He said that the symbolic event was significant to ensure that all seized drugs are permanently out of circulation and stopped from doing any further harm to the society.

“The Act establishing drug agency demands that an order must be granted by a Federal High Court which enables the agency to destroy publicly all the drug seizure cases that had been concluded.

“Following the court order, we are gathered to destroy a gross drug of 19.234.58 kilogramme, made up of cannabis sativa, and other variety of psychotropic substances.”

Mustapha said that the Borno Command of the NDLEA had recently intercepted and seized about 8 tonnes of cannabis in the Maiduguri Metropolis.

He lamented that the number of drugs seizures, arrest and conviction of drug dealers in the state, validated the position of hard drugs as a conflict stimulator that fuels, violent crimes, cultism in campuses and even domestic violence.

The Chairman said that the menace of the drug abuse in the northeast was a source of great concern in view of its current status of insecurity with its attendance dislocation of the living condition of the people.

“Currently, the vulnerable groups that had expanded include; teenage girls, young women and even old married women who are ordinarily mothers of our children that are expected to be the custodians of nurturing of our children into responsible adult.”

He lamented that over 4.2 million Nigerians abused all forms of psychotropic substances.

“It is for this reasons that the federal government is focusing on a new drug programme on the New National Security Strategy as part of the efforts to forestall the menace of insecurity confronting the country,” he said.

According to him, New Policy Initiatives are underway to ensure that the country overcome the problems of illicit trafficking and drug abuse.

As an extension of the proposed Drugs Integrity Test Policy in the public service, the NDLEA is also considering partnering with religious leaders to make drug test a prerequisite for marriage in Churches and Mosques just as the case of HIV/AIDS and genotype test.

“We can no longer remain indifferent to the problems and refused to take responsibility in an effort to control drugs, we must come to term that drugs issue is a shared responsibility for all in the society.

“Government at all levels, community and religious leaders, parents, social workers, the media, youth organisations and policy makers should see it as a point of duty to come together and identify with our office efforts of combating drug abuse.”

The Chairman commended Gov.
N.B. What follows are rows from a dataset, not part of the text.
Relaxed structures: Ru3HgC

In Ru3HgC, a fraction x of the C atoms was replaced by B. Every composition used one cell of 15 atoms with 3 of these sites, and the atoms and the lattice relaxed.

Ru3HgC (R-3m), spin-polarized, relaxed in PBE (VASP):
{"group": "R-3m", "cell": {"a": 5.805, "c": 7.106}, "sites": [["C", "3b", 0, 0, 0.5], ["Hg", "3a", 0, 0, 0], ["Ru", "9e", 0, 0.5, 0]]}

Ru3HgB (Pm-3m), spin-polarized, relaxed in PBE (VASP):
{"group": "Pm-3m", "cell": {"a": 4.145}, "sites": [["B", "1b", 0.5, 0.5, 0.5], ["Hg", "1a", 0, 0, 0], ["Ru", "3c", 0, 0.5, 0.5]]}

Babagana Zulum for his support to the state command especially in the supply of patrol vehicles and renovation of staff quarters.

He also lauded the prompt response of sister agencies to the event, adding that it was a collective resolve to tackle head on the menace of drug abuse and illicit drug trafficking that was ravaging the society.
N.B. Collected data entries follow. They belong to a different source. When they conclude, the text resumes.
Relaxed structures: YNi4Sb2

One point defect at a time was put into YNi4Sb2: Y vacancy; Sb-on-Y antisite; Sb vacancy. The perfect cell has 28 atoms. Its lattice was held, and the atoms relaxed.

A neutral Y vacancy in YNi4Sb2 (P42/mnm), 28-atom cell, relaxed in r2SCAN:
{"group": "Immm", "cell": {"a": 8.018, "b": 10.6, "c": 10.6}, "sites": [["Ni", "8l", 0, 0.2111, 0.3725], ["Ni", "8l", 0, 0.2665, 0.1406], ["Ni", "16o", 0.2461, 0.3637, 0.2716], ["Sb", "4i", 0, 0, 0.2509], ["Sb", "4j", 0, 0.5, 0.2114], ["Sb", "8n", 0.2445, 0.2109, 0], ["Y", "2b", 0, 0.5, 0.5], ["Y", "4f", 0.2323, 0, 0.5]]}

A neutral Y vacancy in YNi4Sb2 (P42/mnm), 28-atom cell, relaxed in PBEsol:
{"group": "Immm", "cell": {"a": 8.012, "b": 10.484, "c": 10.484}, "sites": [["Ni", "8l", 0, 0.1388, 0.2656], ["Ni", "8l", 0, 0.3725, 0.2134], ["Ni", "16o", 0.2453, 0.27, 0.3646], ["Sb", "4g", 0, 0.2492, 0], ["Sb", "4h", 0, 0.2094, 0.5], ["Sb", "8m", 0.2445, 0, 0.209], ["Y", "2b", 0, 0.5, 0.5], ["Y", "4f", 0.2306, 0.5, 0]]}

A neutral Sb-on-Y antisite in YNi4Sb2 (P42/mnm), 28-atom cell, relaxed in r2SCAN:
{"group": "Immm", "cell": {"a": 8.018, "b": 10.6, "c": 10.6}, "sites": [["Ni", "8l", 0, 0.2246, 0.3646], ["Ni", "8l", 0, 0.2704, 0.1346], ["Ni", "16o", 0.2477, 0.3636, 0.2694], ["Sb", "2a", 0, 0, 0], ["Sb", "4i", 0, 0, 0.2805], ["Sb", "4j", 0, 0.5, 0.2166], ["Sb", "8n", 0.2488, 0.2815, 0.5], ["Y", "2b", 0, 0.5, 0.5], ["Y", "4f", 0.2492, 0.5, 0]]}

A neutral Sb-on-Y antisite in YNi4Sb2 (P42/mnm), 28-atom cell, relaxed in PBEsol:
{"group": "Immm", "cell": {"a": 8.012, "b": 10.484, "c": 10.484}, "sites": [["Ni", "8l", 0, 0.1335, 0.2697], ["Ni", "8l", 0, 0.3651, 0.2265], ["Ni", "16o", 0.2482, 0.2694, 0.365], ["Sb", "2a", 0, 0, 0], ["Sb", "4g", 0, 0.2828, 0], ["Sb", "4h", 0, 0.2159, 0.5], ["Sb", "8m", 0.2486, 0.5, 0.2819], ["Y", "2b", 0, 0.5, 0.5], ["Y", "4f", 0.2483, 0, 0.5]]}

A neutral Sb vacancy in YNi4Sb2 (P42/mnm), 28-atom cell, relaxed in r2SCAN:
{"group": "Imm2", "cell": {"a": 8.018, "b": 10.6, "c": 10.6}, "sites": [["Ni", "4d", 0, 0.204, 0.3613], ["Ni", "4d", 0, 0.2096, 0.6205], ["Ni", "4d", 0, 0.2593, 0.8568], ["Ni", "4d", 0, 0.2664, 0.1372], ["Ni", "8e", 0.2447, 0.3668, 0.2653], ["Ni", "8e", 0.2448, 0.358, 0.7317], ["Sb", "2a", 0, 0, 0.7384], ["Sb", "2b", 0, 0.5, 0.1975], ["Sb", "2b", 0, 0.5, 0.779], ["Sb", "8e", 0.2474, 0.212, 0.9957], ["Y", "2a", 0, 0, 0.1327], ["Y", "2b", 0, 0.5, 0.4896], ["Y", "4c", 0.2228, 0, 0.4786]]}

A neutral Sb vacancy in YNi4Sb2 (P42/mnm), 28-atom cell, relaxed in PBEsol:
{"group": "Imm2", "cell": {"a": 8.012, "b": 10.484, "c": 10.484}, "sites": [["Ni", "4d", 0, 0.206, 0.3618], ["Ni", "4d", 0, 0.2115, 0.6215], ["Ni", "4d", 0, 0.2588, 0.8587], ["Ni", "4d", 0, 0.2659, 0.1355], ["Ni", "8e", 0.2435, 0.3667, 0.2637], ["Ni", "8e", 0.2467, 0.3611, 0.7325], ["Sb", "2a", 0, 0, 0.7425], ["Sb", "2b", 0, 0.5, 0.1956], ["Sb", "2b", 0, 0.5, 0.7814], ["Sb", "8e", 0.2484, 0.2114, 0.9959], ["Y", "2a", 0, 0, 0.1239], ["Y", "2b", 0, 0.5, 0.4896], ["Y", "4c", 0.221, 0, 0.4802]]}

In his remarks, Zulum said that the large quantity of drug seized by the agency was a matter of great concern.

Zulum recalled that recent media report has shown that Kano, Kaduna, Borno and Niger were some of the states with highest numbers of cases of drug abuse in the country.

He said that some of the common illicit substances being abused in Northern Nigeria include; Cannabis Sativa, Benylin with Codeine and Tramadol among others.

He said that more disturbing was the numbers of students in secondary schools and tertiary institutions who take these illicit drugs.

He said: “These are our children and future leader of our great country. Urgent steps must be taken to save the future of our state and safeguard our children to become meaningful individuals in the society.”

He explained that the negative impact of drug abuse by students include; extreme violence, rape, suicide, school dropout, stealing, poor academic performance, poor health and waste of resources.

“The second vices was not limited to cultism, racketeering, armed robbery as well as the current insurgency that we are facing. The minds of youths under the influence of modified drugs can easily be manipulated by adult to achieve any selfish purpose.

Zulum appealed to the NDLEA to continue to work with other agencies involved in the regulations, manufacturing, importation and distribution of drugs in Nigeria.

The News Agency of Nigeria (NAN) reports that men of the Nigeria Customs Service, Nigeria Immigration Service, Nigeria Army, Fire Brigade and Nigeria Police were on ground during the burning of the drugs.